When he was not in the condition he's in now, he was very delightful very loving and very much wanting to tell his story so we'd sit and listen and talk for long hours and he'd give me all his history and his past, so we're very bonded.

Um, he's slipped into a more terminal stage, meaning less responsive.

Well he responds, he's just unable to speak.

Prophet Muhammad has taught us that near the time of death, the holy Quran to hear is soothing, very soothing to the soul.

And since it's a part of our lives on a daily basis anyway we derive great comfort from the hearing of the Quran.

While I'm stroking a head or I'm speaking softly I say the things that I think Muhammad would say.

Prophet Muhammad has taught us that we don't even understand, we could never comprehend the value of taking care of the ill or providing for the dying maintaining their dignity.

And I believe that that's my mission, to be the helper, to be the listener to be a comforter in many ways.

The Prophet knew that death was coming he had an indication that he would not be around for much longer.

Muhammad had been feeling ill. He'd had some fever.

It was clear that he was in real difficulty in terms of his health.

And the household seemed to be convinced that Muhammad was dying.

And while he was on his deathbed and there were many who surrounded him, especially his close companions and his family he called for silence around him.

And he wanted it to be a time of quiet and of peace and of calm.

Embraced by the community he had founded in Medina and cared for by his wives and companions Muhammad died peacefully on June 8th, in the year 632.

The news of his death shocked his followers, especially Umar who believed Muhammad would outlive them all.

People began to hear the Prophet is dead.

Umar went to the center square and started to say there are hypocrites and liars who are saying that the Prophet is dead.

In the midst of this chaos, Abu Bakr reminded the Muslims of a verse from the Quran that had first been revealed after the battle of Uhud when they feared that Muhammad had been killed.

Abu Bakr, comes into this scene of pandemonium.
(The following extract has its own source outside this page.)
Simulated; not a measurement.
{"formula": "Rb2GeCl4F2", "space_group": "C2/m", "property": "refractive index and optical absorption", "method": {"name": "r²SCAN+rVV10 by independent particles, moved to HSE06's gap, without excitons, local fields, phonons or spin–orbit coupling", "program": "dft", "known_error": "In our tests on 54 crystals with direct gaps over 1.2 eV, it missed the refractive index measured below the gap by 3% on average, while Abbe numbers were about a quarter too high, and absorption near the edge was often only half the measured."}, "notes": ["The onsets rest on HSE06's gap, which is too narrow in such halides, and leave out excitons, which lower a real edge and so take back part of that error. In our tests on five, that gap lay from 1.5 eV under the measured edge of absorption to 0.3 above it.", "The remaining notes are on the crystal's structure and ground state.", "The gap of a halide in r²SCAN+rVV10 is typically 25 to 35% too narrow, by our tests."], "values": {"refractive_index_at_long_wavelengths": 1.64, "electronic_permittivity": 2.68, "refractive_index_at_589_nm": 1.66, "refractive_index_at_589_nm_by_polarisation": {"nearly perpendicular to the bc plane": 1.6, "at 7° from c": 1.68, "along b": 1.68}, "birefringence_at_long_wavelengths": 0.077, "birefringence_at_589_nm": 0.086, "abbe_number": 49, "onset_of_direct_absorption_at_1_per_μm_eV": 5.16, "onset_above_band_gap_eV": 0.65, "onset_of_direct_absorption_at_10_per_μm_eV": 5.73, "direct_absorption_at_589_nm_per_μm": 0, "efficiency_of_an_ideal_solar_cell_0.5_μm_thick_by_direct_absorption_percent": 0.0}, "structure": {"cell": {"a": 11.521, "b": 6.83, "c": 6.88, "beta": 126.59}, "sites": [["Rb", "4i", 0.2493, 0, 0.7103], ["Ge", "2a", 0, 0, 0], ["Cl", "8j", 0.0254, 0.2381, 0.7905], ["F", "4i", 0.1922, 0, 0.2336]], "relaxed_in": "r²SCAN+rVV10", "starting_structure": "a calculated one from the Alexandria database"}, "ground_state": {"method": "r²SCAN+rVV10", "program": "dft", "energy_above_hull_meV_per_atom": 33, "magnetic_order": "none"}, "notes_on_the_results": {"notes": ["Every transition is moved up by 0.97 eV, which makes the least direct gap 4.51 eV, as in HSE06. That is also its band gap.", "The transition across r²SCAN+rVV10's least direct gap, at Γ, is forbidden or nearly so: its Kane energy 2|p|²/m is under 0.01 eV. The first transition at that point whose mean Kane energy is 1 eV or more lies 2.11 eV higher.", "Direct absorption that is under 1 per μm, but can still matter in a thick piece, begins at the least direct gap of 4.51 eV.", "Some polarisation reaches 1 per μm at 5.11 eV, and at 5.65 eV all of them do, a spread of 0.54 eV. The first polarisation lies along b and the last nearly perpendicular to the bc plane, 90° apart.", "Up to 12 eV, the mean ε₂, smoothed by 0.1 eV, has peaks of 0.69 at 5.8 eV, 1.6 at 7.4 eV, 4.3 at 9.6 eV and 4.6 at 10.9 eV."]}, "run_times": {"this_property": ["HSE06 single point with band energies (9 atoms, 3×3×3 k-mesh, bands at 4 k-points): 9 s on 16 vCPUs (Intel Xeon).", "r²SCAN+rVV10 single point with independent-particle optics (9 atoms, 72 k-points, 36-point k-mesh for the optics, 78 bands, k·p interpolation between the k-points): 22 s on 4 vCPUs (Intel Xeon).", "r²SCAN+rVV10 single point with independent-particle optics (9 atoms, 72 k-points, 1 k-point for the optics, 21 empty bands): 28 s on 4 vCPUs (Intel Xeon).", "Together these used 5.7 vCPU-minutes."]}}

And he immediately, uh, stands up and says whoever worshipped Muhammad, uh, then know that Muhammad is dead.

But whoever worshipped God, know that God lives on and never dies.

And so, suddenly these people are brought to their senses that indeed that Muhammad is, is a man.

And men are mortal.

And, and this is his legacy.

He, he did everything within his power to prevent himself from being worshipped.
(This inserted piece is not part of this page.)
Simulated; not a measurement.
{"formula": "FeNi12As3", "space_group": "P4/mmm", "property": "plasma frequency and Fermi velocity", "method": {"name": "r²SCAN", "program": "The DFT code and BoltzTraP2 26.3.1", "known_error": "In our tests on 28 metals, its plasma frequencies missed the measured ones by 13% in the median and were mostly too high, most of all in the magnets Fe and FeSn, at 1.7 and 2.6 times the measured."}, "notes": ["BoltzTraP2 interpolated the bands from 1805 irreducible k-points. The sums over the Fermi surface are at 300 K, without spin–orbit coupling. The plasma frequency is Drude's, unscreened. All electrons are taken to have one mean free path λ, which isn't calculated. Correlations that make electrons heavier are left out.", "These are the figures of the magnetic order that is given, and can change much with that order.", "The remaining notes are on the crystal's structure and ground state.", "r²SCAN puts the magnetic metals Cr, Fe and Co too low in energy beside many of their compounds, so one that has been made can seem unstable, most of all where that element is among its competing phases.", "r²SCAN can give a metal moments that are too large, or that the real one lacks, and can choose the wrong order."], "caution": "The crystal's structure or ground state is in some doubt; see the notes after the results.", "values": {"plasma_frequency_eV": 3.82, "rms_fermi_velocity_1e5_m_per_s": 2.75, "resistivity_times_mean_free_path_1e-16_ohm_m2": 12.1, "lowest_plasma_frequency_eV": 3.18, "highest_plasma_frequency_eV": 4.11, "resistivity_times_mean_free_path_along_best_axis_1e-16_ohm_m2": 10.6, "resistivity_times_mean_free_path_along_worst_axis_1e-16_ohm_m2": 17.1, "spin_polarisation_of_current_percent": 76}, "structure": {"cell": {"a": 3.544, "c": 14.23}, "sites": [["Fe", "1a", 0, 0, 0], ["Ni", "1c", 0.5, 0.5, 0], ["Ni", "1d", 0.5, 0.5, 0.5], ["Ni", "2h", 0.5, 0.5, 0.2497], ["Ni", "4i", 0, 0.5, 0.122], ["Ni", "4i", 0, 0.5, 0.3744], ["As", "1b", 0, 0, 0.5], ["As", "2g", 0, 0, 0.2478]], "relaxed_in": "r²SCAN", "starting_structure": "a calculated one from the Alexandria database"}, "ground_state": {"method": "r²SCAN", "program": "dft", "energy_above_hull_meV_per_atom": 59, "magnetic_order": "ferromagnetic", "kind_of_order_is_decided_in_this_method": false}, "notes_on_the_results": {"notes": ["The plasma frequency is 4.11 eV in the ab plane and 3.18 along c, with a root mean square of 3.82.", "The resistivity times λ is 10.6 × 10⁻¹⁶ Ω m² in the ab plane and 17.1 along c, with a harmonic mean of 12.1.", "The mean plasma frequency is 3.59 eV for the majority spin and 1.32 eV for the minority spin, which add in squares. In these sums the two spins have 0.26 and 0.57 states per eV and atom, with root-mean-square velocities of 4.62 and 1.14 × 10⁵ m/s. With one relaxation time, the current's spin polarisation is 76%, in favour of the majority spin.", "The remaining notes are on the crystal's structure and ground state.", "The magnetic order is undecided, since the lowest states are too close to rank with confidence."]}, "run_times": {"this_property": ["r²SCAN single point with band energies, 22 runs (16 atoms, 1,352 k-points, spin-polarised): from 84 s (bands at 245 k-points) to 2.8 min (bands at 258 k-points) on 16 vCPUs (Intel Xeon), summing to 44 min.", "BoltzTraP2, band interpolation and Boltzmann transport, 5 runs (16 atoms, 23 bands): from 6 s (56 irreducible k-points) to 43 s (1,805 irreducible k-points) on 4 vCPUs (AMD EPYC), summing to 86 s.", "Together these used 12 vCPU-hours."]}}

Because he recognized that that was a danger inherent in religious tradition.

That the object of worship becomes the messenger, and not uh, the one sending the message.
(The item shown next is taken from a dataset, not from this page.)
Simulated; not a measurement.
{"formula": "Mn4Se5S", "space_group": "C2/m", "property": "magnetic moments under pressure", "method": {"name": "r²SCAN, from cells of slightly less and more volume with the shape and atoms relaxed, at 0 K", "program": "dft", "known_error": "In our tests of r²SCAN on three strongly magnetic metals, the net moment's fall with pressure was within 12% of the measured one in two of them, but three times too small in YFe₂, and in 29 crystals whose d ln m/d ln V was 1 or more, another meta-GGA found no magnetic order in half, and typically differed by a factor of two in the rest."}, "notes": ["r²SCAN can give V, Cr or Mn moments that are too large, or that the real metal lacks, and may then make it far too soft. In one test, on ten metals in which a third or more of the atoms were of those elements and had at least 1 μB, three bulk moduli were 24 to 43% below the measured ones, and the rest within 18%.", "The remaining notes are on the crystal's structure and ground state.", "Without a U, r²SCAN can turn an insulating sulfide or selenide with moments into a metal, as r²SCAN did GaV₄S₈ in our tests, though most such metals had no gap in HSE06 either.", "r²SCAN can give a metal moments that are too large, or that the real one lacks, and can choose the wrong order.", "r²SCAN's large moments on Mn made several metals' volumes over 5% too large in our tests."], "structure": {"cell": {"a": 16.07, "b": 3.617, "c": 7.403, "beta": 103.23}, "sites": [["Mn", "4i", 0.167, 0, 0.593], ["Mn", "4i", 0.4969, 0, 0.247], ["Se", "2a", 0, 0, 0], ["Se", "4i", 0.3359, 0, 0.6447], ["Se", "4i", 0.3353, 0, 0.1782], ["S", "2c", 0, 0, 0.5]], "relaxed_in": "r²SCAN", "starting_structure": "a calculated one from the Alexandria database"}, "values": {"log_moment_slope_with_log_volume": 0.29, "hydrostatic_bulk_modulus_GPa": 46.9}, "ground_state": {"method": "r²SCAN", "program": "dft", "energy_above_hull_meV_per_atom": 54, "magnetic_order": "ferromagnetic"}, "notes_on_the_results": {"notes": ["With 2% less and more volume (steps of 0.02 in ln V), and the shape and atoms relaxed, in the same magnetic order, the pressure changes by +1.00 and −0.88 GPa, which is a bulk modulus of 46.9 GPa. Each 1% of volume changes a by 0.26%, b by 0.22% and c by 0.44%, and the angles too.", "The integral of the spin density's size, which is 1.78 μB per atom, changes by −0.57% when squeezed and by +0.59% when stretched, so d ln m/d ln V is 0.29. The net moment doesn't change."]}, "run_times": {"this_property": ["r²SCAN relaxation in a fixed cell, 7 runs (10 atoms, 450 k-points, spin-polarised): from 32 s to 1.7 min (both of those: 4 steps) on 16 vCPUs, summing to 7.4 min."]}}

Prophet Muhammad was a man, he was flesh and blood who brought one of the most eloquent revelations to mankind.

He's set an example to mankind through his behavior, through his actions, a living example.

This is a legacy that he has left for Muslims.

Muhammad's legacy is obviously the seed that he planted.

It is his righteousness, his honesty, his integrity his model as uh as a political leader, his model as an individual a man who has uh made great accomplishments in his time and yet who didn't let the successes uh overpower him didn't let his ego get the best of him.

He remains, I think, more than anything else a great role model.

Muhammad is the kind of person who combines political and military and social and religious and intellectual dimensions of life in ways that are important for those of us in the 21st century who are struggling to put together complete lives ourselves.

If I were to have met Prophet Muhammad on the street, I feel like I would know him.

And as though he would know all of us.

The beauty of it is, we live our lives through his examples, but he's not God.

Our reverence is to God.

And our reference is to him.

So how I walk, and how I speak, and how I carry myself and how I treat my husband, and how I treat my mother and my father and how I behave as a sister and a daughter and a nurse and a friend and a neighbor that's all prophet Muhammad in action.